Center of Gravity

jeff severs jsevers1 at swarthmore.edu
Mon Oct 2 15:20:26 CDT 1995


OUTRSPACIA writes:

>And this idea of "feeling a terrible familiarity here, a center he has been
>skirting," "never has he been as close as now to the true momentum of his
>time," sounds like a writer who has found his place, a writer who has hit his
>stride, a writer who sees at least in one white blinding moment, that he
>has/is creating something greater than he might have imagined. Slothrop is
>Pynchon here in this moment.
>
Being inside/outside time is a favorite turn of phrase in GR, especially in
this Mittlewerke tour passage.
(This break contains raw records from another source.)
# A fitted model's guesses for known or invented materials (not simulated directly)

When LuCuGa2O8 (P2/c, monoclinic) is calculated with ML-r2SCAN meta-GGA, the electronic dielectric permittivity ε_el (r2SCAN meta-GGA) is 7.21.
When SrAl2P2 (P63/mmc, hexagonal) is calculated with ML-r2SCAN and r2SCAN+rVV10, the optical dielectric constant is 9.0.
We ran ML-r2SCAN meta-GGA on SiF4 (I4/mmm) and found that its optical dielectric constant is 1.87.
When La3Be3AgTe3Au2Se6 (P21/c, monoclinic) is calculated with ML-HSE06 hybrid DFT, the optical dielectric constant is 8.5.
We ran ML-r2SCAN meta-GGA on BaHg2As2 (I41/amd, tetragonal) and found that its optical dielectric constant is 10.2.
When ScGa(PO4)2 (Pmc21, orthorhombic) is calculated with ML-r2SCAN+U and HSE06, the optical dielectric constant is 2.72.
We ran ML-r2SCAN meta-GGA on SrBi2Te4 (R-3m, rhombohedral) and found that its optical dielectric constant is 13.8.
We ran ML-r2SCAN meta-GGA on Eu3Ga5O12 (Ia-3d, cubic) and found that its electronic dielectric permittivity ε_el (r2SCAN meta-GGA) is 4.15.
We ran ML-r2SCAN meta-GGA on AgAsS (C2/m, monoclinic) and found that its optical dielectric constant is 11.3.
We ran ML-r2SCAN meta-GGA on Ag2CdGeS4 (Pna21) and found that its optical dielectric constant is 6.20.
We ran ML-HSE06 hybrid DFT on CsNdNb2O7 (P4/mmm, tetragonal) and found that its optical dielectric constant is 3.95.
When YMnAlS4 (Imma) is calculated with ML-r2SCAN meta-GGA, the electronic dielectric permittivity ε_el (r2SCAN meta-GGA) is 6.09.
When GeGaSe (Pnna, orthorhombic) is calculated with ML-HSE06 hybrid DFT, the optical dielectric constant is 8.6.
When HfSeS (Pnnm, orthorhombic) is calculated with ML-r2SCAN meta-GGA, the electronic dielectric permittivity ε_el (r2SCAN meta-GGA) is 8.5.
When Ba3AlTe4 (P4/mmm, tetragonal) is calculated with ML-r2SCAN meta-GGA, the optical dielectric constant is 6.50.
We ran ML-r2SCAN meta-GGA on Li3Al3SbPTe2F2 (Pmm2, orthorhombic) and found that its electronic dielectric permittivity ε_el (r2SCAN meta-GGA) is 5.87.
## Ti2GaN(0001) [P63/mmc] deposited on lanthanum aluminate (0001) [R-3c]
ML-r2SCAN+rVV10 with HSE06 band edges results
remark: this method failed a lab check
electron barrier: 1.03 eV

## tantalum diarsenide (10-1) [C2/m] deposited on arsenic triselenide (010) [P21/c]
ML-r2SCAN+rVV10 with HSE06 band edges results
remark: this method failed a lab check
electron barrier: 1.08 eV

Properties predicted by machine learning for materials that may not exist (not simulated directly):

Calculations on Fd-3m Ge(110) on Pbca HfO2(001) with ML-r2SCAN+rVV10 with HSE06 band edges yield a hole barrier from the film into the substrate of 4.52 eV.
Calculations on In0.5Al0.5P/In0.0625Ga0.9375As0.875P0.125 on Ge(110) with ML-HSE06 + spin-orbit coupling (remark: this method failed a lab check) yield a hole barrier from the first layer into the second layer of -0.72 eV.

interface of Ga0.75In0.25As with GaSb0.1875As0.8125, pseudomorphic on AlAs0.9375P0.0625(001); ML-HSE06 + spin-orbit coupling (remark: this method failed a lab check); electron barrier from the first layer into the second 0.24 eV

# Surrogate-model predictions for possibly hypothetical materials (not calculations)

formula & symmetry & theory & remark & result \\
\hline
N-terminated diamond(001) covered by IrSn & - & ML-r2SCAN with HSE06 band edges & this method failed a lab check & Ec − EF at the interface 3.4 eV \\
OsAs2Se & No. 1 & ML-r²SCAN & - & bulk modulus K 129 GPa \\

Machine-learning estimates for known or invented materials:

Task: estimate the ML-r²SCAN+rVV10 result for SeS (2L) (remark: this method failed a lab check).
Answer: separation energy per unit area 0.278 J/m^2

Task: estimate the ML-r2SCAN meta-GGA result for a (10-1) slab of Li3AgZn in #11.
Answer: vacuum work function 3.03 eV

ZrO2 covered by crystalline Mo3TaC4, with 4.5 O/nm² at the interface
functional: ML-r2SCAN
remark: a learned potential made the glass; this method failed a lab check
effective work function: 4.11 eV

Ca2K2O7Si2 (P-31m)
functional: ML-r2SCAN
bulk modulus: 93 GPa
Surrogate-model predictions (not calculations):

compound & space group & case & functional & remark & (0/1-) charge transition level above the VBM [eV] \\
\hline
Sr3Mg2CdZn3Sb6 & Pnma & Li on Zn's site & ML-HSE06 & further charges may be stable & 0.00 \\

About 8 pages earlier, on 303 (Penguin), in
what has become perhaps my favorite passage, TRP sez: "it was always easy,
in open and lonely places, to be visited by Panic wilderness fear, but
these are the urban fantods here, that come to get you when you are lost or
isolate inside the way time is passing, when there is no more History, no
time-traveling capsule to find your way back to, only the lateness and the
absence that fill a great railway shed after the capital has been evacuated
[...]"

"Panic wilderness fear" in open places sounds like a sort of Romantic
sublime. (Take a look at Marc Redfield's work, focused on _V._, on this
topic.)

To take things literally: the book itself takes place "after the capital
has been evacuated." So, yes, a center here, maybe, but a center that is a
"lateness and an absence"...

The whole thing makes me think of a nuclear holocaust -- "when there is no
more History, no time-traveling capsule to find your way back to." The
Mittlewerke, as a terribly strange museum, seems to me to presage an event
for which there will be no museums. Can Slothrop here be sensing total
destruction (a center, an absence) as the "true momentum of his time"?